Some of you have already mentioned auto-bill-pay, rewards CCs and such. Agreed, also chrome/chromium browser. I'll add switching to Linux/Ubuntu/Xubuntu to that (though I still have my DW's Mac in the house as a 'back up' for a few things that only rarely pop up that I can't handle).

Funny thing is, most of the non-internet kinds of things like this, that we really, really appreciated are pretty old now. Some are:

1) Electric Garage Opener - Going from no garage in a townhouse to a garage in a SFH was a step up, having to get out and open a door seemed like nothing. I think it was when DW was pregnant, that it seemed like a good idea. Man, not having to stop the car in a snowy driveway on a pretty steep slope, get out, open , get back in, back up the car to get a running start.... it was great! No going back.
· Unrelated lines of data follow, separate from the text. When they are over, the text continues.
r2SCAN+rVV10 with HSE06 band edges predicts that Zr5Te4(110) on NaMgF3(101) (remark: this method failed a lab check: a barrier's change between two metals on one substrate) has an Ec − EF at the interface of 2.35 eV and an EF − Ev at the interface of 7.25 eV.

r2SCAN+rVV10 with HSE06 band edges predicts that Pb(111) on YVO4(100) (remark: this method failed a lab check: a barrier's change between two metals on one substrate) has an Ec − EF at the interface of 0.364 eV and an EF − Ev at the interface of 4.09 eV.

r2SCAN+rVV10 with HSE06 band edges predicts that CoSi2(111) on hexagonal BN(0001) (remark: this method failed a lab check: a barrier's change between two metals on one substrate) has an Ec − EF at the interface of 3.67 eV and an EF − Ev at the interface of 1.85 eV.

r2SCAN with HSE06 band edges gives Au/Ga2AsP(001) (remark: this method failed a lab check: a barrier's change between two contacts on one III–V crystal; this method failed a lab check: a barrier's change between two nitrides or other such compounds on Si or Ge) an Ec − EF at the interface of 1.20 eV and an EF − Ev at the interface of 0.612 eV.

r2SCAN+rVV10 with HSE06 band edges gives tetragonal zirconia-structured HfO2(001) covered by Ir(001) an Ec − EF at the interface of 2.55 eV.

r2SCAN+rVV10 with HSE06 band edges predicts that ZrTe5(021) on SrGa4O7(001) (remark: this method failed a lab check: a barrier's change between two metals on one substrate) has an Ec − EF at the interface of 0.918 eV and an EF − Ev at the interface of 3.46 eV.

r2SCAN+rVV10 with HSE06 band edges predicts that Ag(110) on InVO4(001), lattice match 2 (remark: this method failed a lab check: a barrier's change between two metals on one substrate) has an Ec − EF at the interface of 2.25 eV and an EF − Ev at the interface of 2.39 eV.

r2SCAN+rVV10 with HSE06 band edges gives TiRe(100) on LuNbO4(110) (remark: this method failed a lab check: a barrier's change between two metals on one substrate) an Ec − EF at the interface of 1.29 eV and an EF − Ev at the interface of 3.92 eV.

r2SCAN+rVV10 with HSE06 band edges predicts that HoTl(111) on Te4O9(0001) (remark: this method failed a lab check: a barrier's change between two metals on one substrate; 4f levels left out) has an Ec − EF at the interface of 0.218 eV and an EF − Ev at the interface of 3.40 eV.

r2SCAN+rVV10 with HSE06 band edges predicts that P63/mmc Pr(0001) on I41/a SrWO4(101) (remark: this method failed a lab check: a barrier's change between two metals on one substrate; 4f levels left out) has an Ec − EF at the interface of 0.715 eV and an EF − Ev at the interface of 5.23 eV.

r2SCAN+rVV10 with HSE06 band edges predicts that body-centered cubic W(110) on AlSb(110) (remark: this method failed a lab check: a barrier's change between two metals on one substrate) has an Ec − EF at the interface of 0.596 eV and an EF − Ev at the interface of 0.959 eV.

r2SCAN+rVV10 with HSE06 band edges gives Al-terminated LiAlO2(101) covered by Sb(0001) an Ec − EF at the interface of 3.00 eV.

r2SCAN+rVV10 with HSE06 band edges gives the Pt(111)–monolayer WSi2N4 interface (remark: this method failed a lab check: a barrier's change between two contacts, against spectra) an Ec − EF at the interface of 2.01 eV and an EF − Ev at the interface of 0.681 eV.

r2SCAN with HSE06 band edges gives Au/GaAs(110) (remark: this method failed a lab check: a barrier's change between two contacts on one III–V crystal; this method failed a lab check: a barrier's change between two nitrides or other such compounds on Si or Ge) an Ec − EF at the interface of 0.820 eV and an EF − Ev at the interface of 0.405 eV. Experiment gives Au on GaAs a Schottky barrier for electrons of 0.92 eV (film, 1e+16 carriers per cm³, MOCVD-grown GaAs, metal deposited in UHV, I-V) and a Schottky barrier for holes of 0.42 eV (300 K, typical value, clean interface, zero field).

r2SCAN+rVV10 with HSE06 band edges predicts that Nb4O5(100) on ZnSe(110) (remark: this method failed a lab check: a barrier's change between two metals on one substrate) has an Ec − EF at the interface of 0.580 eV and an EF − Ev at the interface of 1.76 eV.

r2SCAN+rVV10 with HSE06 band edges gives YF3(001) covered by W(110) an Ec − EF at the interface of 3.68 eV.

r2SCAN+rVV10 with HSE06 band edges gives Pbcn Mo2C(010) on Cmc21 Si2N2O(110) (remark: this method failed a lab check: a barrier's change between two metals on one substrate) an Ec − EF at the interface of 3.23 eV and an EF − Ev at the interface of 3.43 eV.

r2SCAN+rVV10 with HSE06 band edges gives Fm-3m Ag(111) on C2221 BaNb2O6(010) (remark: this method failed a lab check: a barrier's change between two metals on one substrate) an Ec − EF at the interface of 0.424 eV and an EF − Ev at the interface of 3.92 eV.

r2SCAN with HSE06 band edges gives Yb/InP(110) (remark: this method failed a lab check: a barrier's change between two contacts on one III–V crystal; this method failed a lab check: a barrier's change between two nitrides or other such compounds on Si or Ge) an Ec − EF at the interface of 0.0508 eV and an EF − Ev at the interface of 1.29 eV.

r2SCAN+rVV10 with HSE06 band edges predicts that Fm-3m LaBi(100) on C2/m HgCdO2(100) (remark: this method failed a lab check: a barrier's change between two metals on one substrate) has an Ec − EF at the interface of 0.212 eV and an EF − Ev at the interface of 1.64 eV.

r2SCAN+rVV10 with HSE06 band edges gives NbSi2(10-10) on AgCuS(010) (remark: this method failed a lab check: a barrier's change between two metals on one substrate) an Ec − EF at the interface of 0.667 eV and an EF − Ev at the interface of 0.462 eV.

r2SCAN+rVV10 with HSE06 band edges gives ZrPtGe(001) on YNbO4(22-1) (remark: this method failed a lab check: a barrier's change between two metals on one substrate) an Ec − EF at the interface of 0.773 eV and an EF − Ev at the interface of 4.41 eV.

r2SCAN+rVV10 with HSE06 band edges gives HfIr3(111) on KLaTe2(0001) (remark: this method failed a lab check: a barrier's change between two metals on one substrate) an Ec − EF at the interface of 1.99 eV and an EF − Ev at the interface of -0.0335 eV.

r2SCAN+rVV10 with HSE06 band edges predicts that P63/mmc Cd(10-11) on Fm-3m CdO(100) (remark: this method failed a lab check: a barrier's change between two metals on one substrate) has an Ec − EF at the interface of -1.04 eV and an EF − Ev at the interface of 1.92 eV.

r2SCAN+rVV10 with HSE06 band edges gives β-gallia-structured Al2O3(100) covered by Bi(0001) an Ec − EF at the interface of 2.50 eV.

r2SCAN+rVV10 with HSE06 band edges gives the NiAl(110)–monolayer HfSe2 interface (remark: this method failed a lab check: a barrier's change between two contacts, against spectra) an Ec − EF at the interface of 0.304 eV and an EF − Ev at the interface of 0.832 eV.

r2SCAN+rVV10 with HSE06 band edges predicts that TiN(100) on Li3NbO4(100) (remark: this method failed a lab check: a barrier's change between two metals on one substrate) has an Ec − EF at the interface of 0.744 eV and an EF − Ev at the interface of 4.74 eV.

r2SCAN+rVV10 with HSE06 band edges predicts that Co2FeGa(110) on tetragonal BaTiO3(110) (remark: this method failed a lab check: a barrier's change between two metals on one substrate) has an Ec − EF at the interface of 0.0921 eV and an EF − Ev at the interface of 3.19 eV.

r2SCAN+rVV10 with HSE06 band edges predicts that Fm-3m Cu(110) on P-43m Cu3TaS4(110), fit 3 (remark: this method failed a lab check: a barrier's change between two metals on one substrate) has an Ec − EF at the interface of 1.25 eV and an EF − Ev at the interface of 1.59 eV.

r2SCAN+rVV10 with HSE06 band edges predicts that Al(111) on FeSi2(110) (remark: this method failed a lab check: a barrier's change between two metals on one substrate) has an Ec − EF at the interface of 0.965 eV and an EF − Ev at the interface of 0.658 eV.

r2SCAN+rVV10 with HSE06 band edges gives Ag(111) on TlCl(110) (remark: this method failed a lab check: a barrier's change between two metals on one substrate) an Ec − EF at the interface of 0.198 eV and an EF − Ev at the interface of 2.07 eV.

r2SCAN with HSE06 band edges gives Lu/GaP(110) (remark: this method failed a lab check: a barrier's change between two contacts on one III–V crystal; this method failed a lab check: a barrier's change between two nitrides or other such compounds on Si or Ge) an Ec − EF at the interface of 1.06 eV and an EF − Ev at the interface of 1.17 eV.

Simulation summary

Task: estimate the HSE06 result for a neutral O vacancy (site 1 of 4) in HfW2TiO8 in Imm2 (36-atom cell, from the pure elements) (remark: doubtful: it includes the strain energy of another functional's geometry).
Answer: formation energy E<sub>f</sub> 5.68 eV

Q: What does SOGGA give for PtCu<sub>4</sub> in I4/m?
A: The DOS near E<sub>F</sub> (about ±0.2 eV) is 0.335 states/eV per atom.

Task: estimate the r2SCAN result for Pb<sub>2</sub>AlBiO<sub>6</sub> in Fm-3m (remark: doubtful).
Answer: hole conductivity effective mass (directional harmonic mean) 1.384 m0

Task: estimate the PET-OMat-S (machine-learned potential) result for a neutral Zr vacancy (8-fold site) in Zr<sub>10</sub>In<sub>3</sub>Bi<sub>3</sub> in P-62m (32-atom host supercell, chemical potentials taken from the elemental phases).
Answer: formation energy E<sub>f</sub> 1.58 eV

Q: What does HSE06 give for a neutral Si vacancy in BaMg<sub>4</sub>Ge<sub>2</sub>Si in P4/mmm (32-atom supercell)?
A: The DOS near E<sub>F</sub> (about ±0.4 eV) is 0.192 states/eV per atom.

Q: What does HSE06 give for In<sub>8</sub>Ga<sub>4</sub>Sb<sub>5</sub>P<sub>7</sub> in C2 (remark: doubtful: it includes the strain energy of another functional's geometry)?
A: The formation energy is -0.26 eV atom⁻¹.

Q: What does rev-vdW-DF2 give for Zr<sub>2</sub>Pt<sub>2</sub>S<sub>3</sub>Se<sub>5</sub> in Pm?
A: The formation energy is -0.93 eV atom⁻¹.

Q: What does DD-r2SCANH give for palmierite-type Ba<sub>3</sub>Nb<sub>2</sub>O<sub>8</sub>?
A: The theoretical largest E<sub>g</sub> near the Fermi energy is 7.529 eV and the theoretical electronic gap between occupied and empty levels is 7.529 eV.

Q: What does LDA give for the (100) Hg<sub>5</sub>S<sub>2</sub>Te<sub>3</sub> surface in I-4m2 (4.4 Å thin film) (remark: doubtful: it includes the strain energy of another functional's geometry)?
A: The specific surface energy is 0.23 J/m².

Q: What does r2SCAN give for Pb<sub>7</sub>S<sub>2</sub>Se<sub>2</sub>Te<sub>3</sub> in P-1?
A: The theoretical bandgap is 0.73 eV.

Task: estimate the r2SCAN result for B substituting for C in Hf3AlCN in P-3m1 (1 in 8).
Answer: substitutional energy 1.43 eV

Task: estimate the r2SCAN result for Li2PtO3 in C2/m.
Answer: unit-cell edge length a 5.195 angstrom, lattice parameter b 8.986 angstrom and cell parameter along the c axis 5.071 angstrom
Experimentally, it has a = 5.184 Å (on the paper's own axes).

2) A Humidifier attached to the furnace, with automatic humidistat. Dry air in winter can be real problem, but filling a stand-alone humidifier, having to clean it and worry about mold/slime, and then - they never really worked all that well. With the control so close to the source, it was hit-miss. The one on the furnace flows water through a drain, so it is always flushing out build-up when it is on. And the humidistat works near perfectly. Set it and forget it. Glorious! No going back.

3) Touch tone phones!

I guess a few more recent things would be GPS, and for us, VOIP phone. That really cut our bill, and no more worries about which area code we are dialing, etc.

I'm surprised no one mentioned ebook readers, seems like lots of fans here.

-ERD50
 
Fill in the blank for whatever you wish.

For me, it's switching over from Internet Explorer to Google Chrome as my web browser. While surfing with IE, my computer was just limping along and hanging on pages. Now, I can actually surf the web in peace again. :D


ditto
 
Getting away from Ameriprise and self investing. Been away from them from almost two and a half years and the vanguard accts are growing like weeds!
 
I should have arranged a way to awaken to something less raucous than the ~~BLATTT!!!!~~ of a cheap conventional alarm clock, sooner. Being a light sleeper, I pretty much had to peel myself off the ceiling every weekday morning when the alarm rang, all my life.

Now, in retirement, I have an alarm clock that will play soft, gentle birdsongs each morning. It is so nice to start the day peacefully like this. I think I am a nicer person because of it. I always awaken, but had I been worried about that I could have set a conventional alarm clock to ring ten minutes later.

I was given my first alarm clock at age 6, and awakened to a scary alarm each weekday for 58 years, from 1954-2012. :eek: At some point I could have at least found one with adjustable volume, if nothing more.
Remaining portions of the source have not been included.